* WORK TASK
According to the time series lecture outline below, which chapters of Wooldridge cover the day's topics?
(Beginning of GIVEN PASSAGE)
Today
- Working with time series
- Regression with dependent data
- Inference under serial correlation
- Ensuring data is stationary
- Covered in Ch 10-12 of Wooldridge
Time Series
- Time series present another design for data
- Series \((Y_t,X_t)\) \(t=1\ldots T\) of ordered observations
- Serial correlation makes usual inference difficult
- \(Cov(Y_t,Y_{t+h})\neq 0\)
- But can model serial correlation to describe properties of data
- Approach 1: finite sample properties via strict exogeneity
- Can do regressions using time series data and rely on finite sample properties
- Approach 2: asymptotic theory under weak dependence
- Weakly dependent series satisfy modified LLN and CLT
- Use this to show consistency and asymptotic normality of regression with dependent data
- When the future is “like” the past and historical events are like present ones, we can use past to learn about future
- True for i.i.d. data, stable ARMA processes, many more
- Can fail if future fundamentally different from past
Stationarity and Weak Dependence: Review
- (Second order) Stationarity
- \(E[Y_{t}]=E[Y_{s}]\) for all \(t\), \(s\)
- \(Cov(Y_{t},Y_{t+h})=Cov(Y_{s},Y_{s+h})\) for all \(t\), \(s\)
(End of GIVEN PASSAGE)
(Beginning of RECORDED DATA)
Computed values

We ran PBE+D4 on a (111)-oriented fluorite-type SrCl$_2$ surface (4.0 Å film) and found that its valence band maximum below the vacuum level is 7.22 eV.
We ran r2SCAN+rVV10 on a nanosheet of Sb$_2$STe$_2$ (R3m, no. 160) (1 layer) (remark: doubtful) and found that its valence band maximum below the vacuum level is 4.97 eV.
When a nanosheet of MoSe$_2$ is calculated with PBE, the valence band maximum below the vacuum level is 5.33 eV.
We ran PBEsol on a (11$\bar{2}$0)-oriented AlBN$_2$ surface (R3m, no. 160) (7.1 Å film) and found that its valence band maximum below the vacuum level is 4.86 eV.
When a (100)-oriented Hg$_2$ZnSeTe$_2$ surface (Imm2, no. 44) (4.4 Å film) is calculated with PBEsol, the valence band maximum below the vacuum level is 5.11 eV.
We ran PBEsol on a (11$\bar{2}$0)-oriented InGaNAs surface (P3m1, no. 156) (7.5 Å film) and found that its valence band maximum below the vacuum level is 5.09 eV.
When a sheet of Sb2S3 (R-3m) (1 layer) is calculated with r2SCAN+D3(BJ), the valence band maximum below the vacuum level is 5.95 eV.
We ran SCAN on a (001)-oriented B-Ta$_2$O$_5$ surface (5.4 Å film) and found that its valence band maximum below the vacuum level is 7.84 eV.
When the (0001) surface plane of hexagonal diamond (C) (14.6 Å film, hydrogen-capped) is calculated with HSE06@PBE, the valence band maximum below the vacuum level is 3.68 eV.
When a (010)-oriented GaAlSb$_2$ surface (Pmc2$_1$, no. 26) (22.5 Å film) is calculated with r2SCAN, the valence band maximum below the vacuum level is 4.79 eV.
When a nanosheet of BP (P6$_3$/mmc, no. 194) (3 layers) is calculated with r2SCAN+rVV10, the valence band maximum below the vacuum level is 5.32 eV.
We ran PBE on a (010)-oriented double perovskite MgLa$_2$TiO$_6$ surface (11.1 Å film) and found that its valence band maximum below the vacuum level is 5.74 eV.
When a (11$\bar{2}$0)-oriented ScCu$_2$GaO$_4$ surface (P$\bar{3}$m1, no. 164) (7.7 Å film) is calculated with LDA, the valence band maximum below the vacuum level is 4.75 eV.
We ran LDA on a nanosheet of InGaSe$_2$ (Pm, no. 6) (1 layer) and found that its valence band maximum below the vacuum level is 6.15 eV.
We ran PBE on a (100)-oriented α-cristobalite-like CO$_2$ surface (4.1 Å film) and found that its valence band maximum below the vacuum level is 8.08 eV.
We ran HSE06@PBE on the (010) surface plane of cotunnite (PbCl$_2$) (4.5 Å film) and found that its valence band maximum below the vacuum level is 7.93 eV.
When the (010) surface of Hg3Zn2SeTe4 (Cm) (4.5 Å film) is calculated with PBE, the valence band maximum below the vacuum level is 5.26 eV.
We ran PBE on a (110)-oriented film of AlP (about 10 Å thick, with As for the outermost P) and found that its valence band maximum below the vacuum level is 5.53 eV.
We ran HSE06@PBE on a (11-20) film of ZnSiCS (about 8 Å thick (on the ordered crystal's own axes), with Te for the outermost S) and found that its valence band maximum below the vacuum level is 5.00 eV.
When a (0001)-oriented Si$_3$As$_3$N surface (P6$_3$/m, no. 176) (9.6 Å film) is calculated with PBEsol+D3(BJ), the valence band maximum below the vacuum level is 5.15 eV.
We ran PBE on a (0001)-oriented α-Ga$_2$O$_3$ surface (R$\bar{3}$c, no. 167) (9.0 Å film) and found that its valence band maximum below the vacuum level is 7.01 eV.
When a (100) film of Al2O3 (about 12 Å thick, with In for the outermost Al) is calculated with RPBE, the valence band maximum below the vacuum level is 6.34 eV.
We ran PBE+D3(BJ) on a sheet of H2P2ZrO6 (P-3m1) (2 layers) and found that its valence band maximum below the vacuum level is 6.54 eV.
We ran LDA on the (11-20) surface of BeZnO2 (P3m1) (8.9 Å film) and found that its valence band maximum below the vacuum level is 6.23 eV.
DFT results

DFT (r2SCAN) gives MgHfPtZn (P42/mmc) an electronic density of states near the Fermi level (within about 0.4 eV) of 0.400 states/eV per atom. LAK predicts that tetragonal Hf₄Pd₂AgAu₅ (I4mm, #107) (I4mm order with 40% unlike pairs) has an electronic density of states near the Fermi level (within about 0.4 eV) of 0.278 states/eV per atom. DFT (LDA) predicts that orthorhombic InB₆N₄As₃ (Imm2, #44) has an electronic density of states near the Fermi level (within about 0.4 eV) of 0.062 states/eV per atom. DFT (LDA) gives B5AlN4Sb2 (R3) an electronic density of states near the Fermi level (within about 0.4 eV) of 0.084 states/eV per atom.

Calculated properties

## In 4-atom cluster on α-cristobalite SiO2(101) with 4.9 F per square nanometre, lowest total energy among the structures sampled, no cluster-surface reaction
HSE06+D3(BJ)//r2SCAN+rVV10 results
remark: the same calculation in r2SCAN+rVV10 missed its lab check
Eb = [n E_adatom/slab − E_cluster/slab − (n − 1) E_slab]/n: 1.00 eV
energy released per atom on forming the adsorbed cluster from free gas-phase atoms (positive if exothermic): 1.41 eV
energy required to break up into separate 2- and 2-atom clusters on the surface: 1.80 eV

## low-density a-InGaZnO4 (ρ = 5.24 g/cm³), In atom (bonded to 5 O; 3.74 Å from the defect) at interstitial H (charge -1; as H on metal; nearest metals Zn at 1.6 Å, Zn at 2.6 Å, Ga at 2.7 Å, Zn at 3.1 Å and In at 3.1 Å)
r2SCAN results
remark: such values missed their lab check, which had only other elements; a learned potential made the glass; usually not the lowest form at this charge
¹¹⁵In C_Q: 196 MHz
electric field gradient asymmetry parameter: 0.76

Simulation summary

H interstitial near SiO2 on polar-face 4H-SiC, 0.3 Å into the amorphous SiO2 from interface 2, the C face, (000-1), of 4H-SiC against SiO2, bonded to 1 C + 1 Si at charge +1, bonded to 1 Si at charge -1 by hybrid DFT (HSE06) (remark: one site in one model; shallow levels aren't counted; its depth differs with its charge) → lowest-formation-energy charge state with the Fermi level at the valence band edge of 4H-SiC 1 e, equilibrium charge state at EF = EC in 4H-SiC -1 e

| Crystal | Symmetry | System | Functional | Result |
|---|---|---|---|---|
| Ti2GaAl | P4/mmm | - | PBEsol | D(E) averaged from about 0.2 eV below to about 0.2 eV above E$_F$ 0.819 states/eV per atom |
| Mo$_3$CP$_2$ | R32 | (10$\bar{1}$0) surface, 6.2-Å-thick slab | PBEsol | mean nearest-neighbour distance 2.205 Å; film thickness (nucleus to nucleus) 5.234 Å; minimum atomic pair distance r$_{min}$ 1.977 Å |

Compound & System & Method & Remark & Result \\
\hline
non-crystalline SiO$_{2}$ with 4.1 surface OH groups per square nanometer & tetrakis(dimethylamido)hafnium adsorbed on a full inhibitor layer of butyltrihydroxysilane (bound by Si(nBu)(OH)3 + H* → SiC4H11O2* + H2O; 2.8 per nm²), 1.45 nm² surface unit cell & HSE06-D3(BJ)//r2SCAN+rVV10 & not checked against measurements; one patch of a glass that a learned potential made; the slab has a lower form & molecular ΔE$_{ads}$ (negative for binding) -1.29 eV \\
(End of RECORDED DATA)
* YOUR RESPONSE
Chapters 10-12.